Beginning at the line containing "contact 2.75 Å |" in the material below and ending at the line containing "contact 2.80 Å |", return each line exactly and add nothing.

○ ○ ○ ○

Calculated properties

According to r2SCAN meta-GGA, NaCl-type ScAs has a room-temperature resistivity of 17.4 micro-ohm cm. In experiments on it, the resistivity is 219 μΩ cm (powder, 300 K, four-lead).
According to GFN1-xTB (tight binding), zinc-blende AlAs (+1.6% [001] uniaxial strain) has a minimum optical phonon frequency ω_min at the Γ point (imaginary modes negative) of 334.4 cm^-1.
According to DFT-LDA, IrCuAl2 [P-6m2] (remark: doubtful) has a mean Fermi speed of 4.841 10⁵ m/s.
According to DFT-LDA, ordered GaSb0.25As0.75 [P-43m] has a formation energy referenced to the F-43m phases of GaSb and GaAs of 25.00 meV per atom.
Calculated properties

| formula | symmetry | system | functional | result |
|---|---|---|---|---|
| Pt | #225 | adsorbed atomic S on the (111) surface, S in an hcp site at the close-packed B-type step (triangular microfacet) of unreconstructed vicinal (332), coordinated to 1 step-edge Pt and 2 terrace Pt, terrace width 12.8 Å, one S per 8.3 Å of step | GGA-PBEsol | vertical position with respect to the bulk-terminated step edge (positive upward) 1.56 Å; lateral distance from the unrelaxed step edge (positive towards the lower terrace) -1.64 Å; closest S-Pt contact 2.25 Å |
| Cu | #225 | adsorbed atomic S on the (100) surface, unreconstructed, with the step along [011], on the vicinal (9 -1 1) surface with terraces 11.4 Å wide, one S per 7.6 Å of step, with S at the step, bonded to 2 Cu of the step's foot, 2 Cu of the terrace and 1 Cu of the step's edge | GGA-PBEsol | vertical position with respect to the bulk-terminated step edge (positive upward) -0.30 Å; lateral distance from the unrelaxed step edge (positive towards the lower terrace) 2.52 Å; closest S-Cu contact 2.30 Å |
| Ru | #194 | solute Au on the (0001) surface, Au substituting for a step-edge Ru atom at the close-packed A step (square microfacet), one per 8.1 Å of step, unreconstructed vicinal (01-19) surface, alternating A and B steps, mean terrace width 10.5 Å | GGA-PBEsol | vertical position with respect to the bulk-terminated step edge (positive upward) 0.13 Å; lateral distance from the unrelaxed step edge (positive towards the lower terrace) -0.01 Å; closest Au-Ru contact 2.75 Å |
| Mo | Im-3m | solute Sn on the (110) surface, unreconstructed, with the step along [1-11], on the vicinal (5 4 -1) surface with terraces 11.5 Å wide, one Sn per 8.1 Å of step, with Sn attached to the step as an adatom | GGA-PBEsol | vertical position with respect to the bulk-terminated step edge (positive upward) 0.04 Å; lateral distance from the unrelaxed step edge (positive towards the lower terrace) 2.55 Å; closest Sn-Mo contact 2.80 Å |
| Ni | #225 | adsorbed atomic S on the (111) surface, S in an hcp site at the close-packed B-type step (triangular microfacet) of unreconstructed vicinal (332), coordinated to 1 step-edge Ni and 2 terrace Ni, terrace width 11.3 Å, one S per 7.3 Å of step | GGA-PBEsol | vertical position with respect to the bulk-terminated step edge (positive upward) 1.53 Å; lateral distance from the unrelaxed step edge (positive towards the lower terrace) -1.32 Å; closest S-Ni contact 2.10 Å |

○ ○ ○ ○

**Your solution:**
| Ru | #194 | solute Au on the (0001) surface, Au substituting for a step-edge Ru atom at the close-packed A step (square microfacet), one per 8.1 Å of step, unreconstructed vicinal (01-19) surface, alternating A and B steps, mean terrace width 10.5 Å | GGA-PBEsol | vertical position with respect to the bulk-terminated step edge (positive upward) 0.13 Å; lateral distance from the unrelaxed step edge (positive towards the lower terrace) -0.01 Å; closest Au-Ru contact 2.75 Å |
| Mo | Im-3m | solute Sn on the (110) surface, unreconstructed, with the step along [1-11], on the vicinal (5 4 -1) surface with terraces 11.5 Å wide, one Sn per 8.1 Å of step, with Sn attached to the step as an adatom | GGA-PBEsol | vertical position with respect to the bulk-terminated step edge (positive upward) 0.04 Å; lateral distance from the unrelaxed step edge (positive towards the lower terrace) 2.55 Å; closest Sn-Mo contact 2.80 Å |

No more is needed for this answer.